Data Warehousing in Microsoft SQL Server 2008
- 10/29/2008
What Preceded Data Warehousing
Depending on your experience, you might remember the term electronic data processing, also known as EDP or DP, which was used to describe the use of computers in enterprise applications for much of the 55+ years of computing history. Over the last 15 to 20 years, the term has morphed into today’s information technology, commonly referred to simply as IT. Although unintentional, the timing of the change and the implication of the two terms could also stand for “pre–data warehousing” and “post–data warehousing.”
Until the early to mid-1990s (when the client/server architectural paradigm reached its peak), the application of computers to enterprise needs had a strong emphasis on streamlining or automating manual clerical processes and relatively simple, repetitive high-volume tasks such as billing, payroll, inventory, and maintaining the general ledger (GL). Such applications were obvious initial targets for the application of computers in the business environment for at least three reasons:
Their repetitive, highly constrained nature (making them relatively easy to model and suitable for automation)

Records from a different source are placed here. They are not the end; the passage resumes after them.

First-principles data

Crystal  Symmetry  Case  Method  Remark  Result  lab value
Cu2 Pb1 Te4 Zn1  Fmm2  -  DFT-PBEsol  -  DOS within ~0.4 eV of E$_{F}$ 0.385 states/eV per atom  -
Al2 C4 Ta5 Ti1  P3m1  $\mathrm{Hf_{Ti}}$, site fraction 1/4  DFT-HSE06  -  energy of substitution 0.32 eV  -
Janus SnSSe  P3m1  sheet, 5 layers  HSE06@PBE  -  calculated smallest valence-to-conduction band gap at the same k-point 1.325 eV  -
Ga2PSb  Pmn21  -  PET-OMAD-S (machine-learned potential)  -  B$_{0}$ 61 GPa  -
Fe3 Ge1 V2  P6$_{3}$/mmc  $\mathrm{Vac_{Fe}}^{0}$, vs. pure elements, 36 atoms/cell  DFT (LDA)  doubtful: it includes the strain energy of another functional's geometry  defect formation energy 1.97 eV  -
Nb3GaC  Cmcm  Hf substituting for Nb (14-fold site), 1 in 18  optPBE-vdW  -  DOS within ~0.4 eV of E$_{F}$ 0.468 states/eV per atom  -
Sn2 Ta1  I4/mcm  -  MS-PBEl  -  DOS within ~0.2 eV of E$_{F}$ 0.571 states/eV per atom  -
K1 Rb1 Se5(010) surface  Cm  21.0 Å thick  r2SCAN+D3(BJ)  -  calculated band gap E$_{g}$ 1.04 eV  -
O3 W1  P6$_{3}$/mcm  $\mathrm{V_{W}}^{0}$, 24 atoms/cell  r2SCAN+rVV10  -  net magnetic moment of the simulation cell (spin only) 4 μB; largest atomic spin magnetic moment 0.807 μB  -
Sc2WBiO8  Cmmm  -  DFT-PBEsol  -  DOS within ~0.4 eV of E$_{F}$ 0.112 states/eV per atom  -
Ba2 Cd1 O6 Te1(110) surface  Fm$\bar{3}$m  5.9 Å thick  DFT-PBEsol  -  calculated smallest valence-to-conduction band gap at the same k-point 1.045 eV  bulk Ba2 Cd1 O6 Te1 (I4/m): band gap 3.3 eV (powder, diffuse reflectance)
Mn1 P3 Pt7 Sr2  F222  $\mathrm{S_{P}}$ (4-fold site), site fraction 1/6  DFT-PBEsol  -  energy of substitution -0.01 eV  -
Mn1 N2 Ni1  I$\bar{4}$2d  $\mathrm{Zn_{Ni}}$, site fraction 1/8  optB88-vdW  -  DOS within ~0.4 eV of E$_{F}$ 0.697 states/eV per atom  -
RhTeBr  -  neutral Te vacancy in a sheet, 36-atom cell  DFT-PBEsol  -  thickness between the outermost atoms 5.014 Å; average outward breathing displacement of the defect's nearest neighbours 0.045 Å; max. displacement of host atoms 0.378 Å  -
NbIr  P4/mmm  Cd substituting for Ir, 1 in 16  r2SCAN+SOC  doubtful: it includes the strain energy of another functional's geometry  energy of substitution 1.51 eV  -
S8 Sn1 Zr3  Cm  -  rev-vdW-DF2  -  E$_{form}$ -1.37 eV/atom  -
S4 Se6 Sn4 Zr1  P3m1  $\mathrm{P_{Se}}$ (site 4 of 6), site fraction 1/18  r2SCAN+D3(BJ)  doubtful: the moment doesn't fit the electron count, so bands are partly filled on this k-mesh  net magnetic moment of the simulation cell (spin only) 0.750 μB; largest atomic spin magnetic moment 0.182 μB  -
Ca2 La1 O6 Sb1(001) surface  P2$_{1}$/c  16.5 Å thick  DFT-r2SCAN  doubtful: the cells may differ in a second way, such as a distortion that only some of them made, so their differences needn't come from the stated change  VBM depth below vacuum 4.64 eV  -
Cs1 Li3 Nb1 S12 Ta3  R$\bar{3}$  -  PBEsol+DMFT  -  highest long-lived on-site d-electron moment in the paramagnetic (PM) phase 0.000 μB; largest instantaneous d-shell moment m$_{inst}$ 1.652 μB  -
Mn2AlO6  P-31m  -  DFT-PBEsol  -  v$_{t}$ (polycrystal) 5.020 km s⁻¹; Debye temperature Θ$_{D}$ from the average sound velocity 803.3 K  -
Au2 Ni1 Pd1 Sn6(010) surface  P2$_{1}$/c  9.6 Å thick  DFT-r2SCAN  -  average nearest-neighbor distance 2.619 Å; geometric slab thickness excluding atomic radii 8.361 Å; minimum atomic pair distance r$_{min}$ 2.463 Å  -
Al1 As1 In1 Sb1(110) surface  Pmn2$_{1}$  15.0 Å thick  SCAN  -  VBM depth below vacuum 5.09 eV  -
Cu4 Ge2 Mn3(10$\bar{1}$0) surface  P$\bar{6}$2m  6.0 Å thick  DFT-PBEsol  -  DOS within ~0.2 eV of E$_{F}$ 0.538 states/eV per atom; DOS spin polarization near E$_{F}$ -15.49 %; largest atomic spin magnetic moment 3.429 μB  -
Ga1 In3 Se3 Te1  Cm  $\mathrm{S_{Te}}$ (next to 3 In), site fraction 1/6  rVV10  -  calculated E$_{gap}$ (HOMO-LUMO) 0.000 eV  -
Al4 O7 Sr1  C2/c  $\mathrm{S_{O}}$ (site 4 of 4), site fraction 1/14  DFT-HSE06  -  calculated largest E$_{g}$ near the Fermi energy 5.213 eV; calculated E$_{gap}$ (HOMO-LUMO) 5.213 eV  Al4 O7 Sr1 (C2/c): optical gap 5.11 eV (powder, doped with 15% Dy3+, combustion synthesis, UV absorption)
Fe1 Ni2 Pt1  P4/mmm  $\mathrm{Cu_{Fe}}$, site fraction 1/8  DFT-PBEsol  -  DOS within ~0.4 eV of E$_{F}$ 0.879 states/eV per atom; DOS spin polarization near E$_{F}$ -44.66 %; net magnetic moment of the simulation cell (spin only) 34.6 μB; largest atomic spin magnetic moment 3.026 μB  -
Ni2 Pd1 Ti3(110) surface  P4/mmm  7.9 Å thick  DFT-HSE06  doubtful: it includes the strain energy of another functional's geometry  surface energy σ 1.62 J/m2  -
CaIrO3  P6322  -  OFR2  -  DOS within ~0.4 eV of E$_{F}$ 0.468 states/eV per atom  -
In2AlSb3  Cm  (010) surface, 8.6 Å film  DFT-r2SCAN  -  E$_{vac}$ − E$_{F}$ 4.37 eV  -
Ca1 La1 Ru1 Y2  P4/mmm  -  DFT-r2SCAN  -  DOS within ~0.4 eV of E$_{F}$ 0.970 states/eV per atom  -
Al3 Ga2(10$\bar{1}$1) surface  R$\bar{3}$m  10.0 Å thick  r2SCAN+SOC  -  E$_{vac}$ − E$_{F}$ 4.28 eV  -
In2GaP2As  Pm  -  DFT-HSE06  -  calculated largest E$_{g}$ near the Fermi energy 1.152 eV; calculated E$_{gap}$ (HOMO-LUMO) 1.152 eV  -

The presumed cost savings associated with that automation
The technical feasibility given the state of the art at the time
Early input and output formats were very crude. For a long time, batch-mode processing—based on input via punched cards and output on green-bar lined printer paper—was the norm. Eventually, the state of the art advanced to allow interactive activities (giving us the now quaint and superfluous but persistent adjective online). Still, the application of computers to the enterprise remained largely driven by the aforementioned factors. A natural consequence was that each DP-targeted application was closely aligned with the operational process it supported, and marginally if at all with other processes. DP was about recording the basic facts of enterprise transactions while ensuring data integrity and then summarizing the results in fixed reports. The well-known term online transaction processing (OLTP) developed as a label for all of this.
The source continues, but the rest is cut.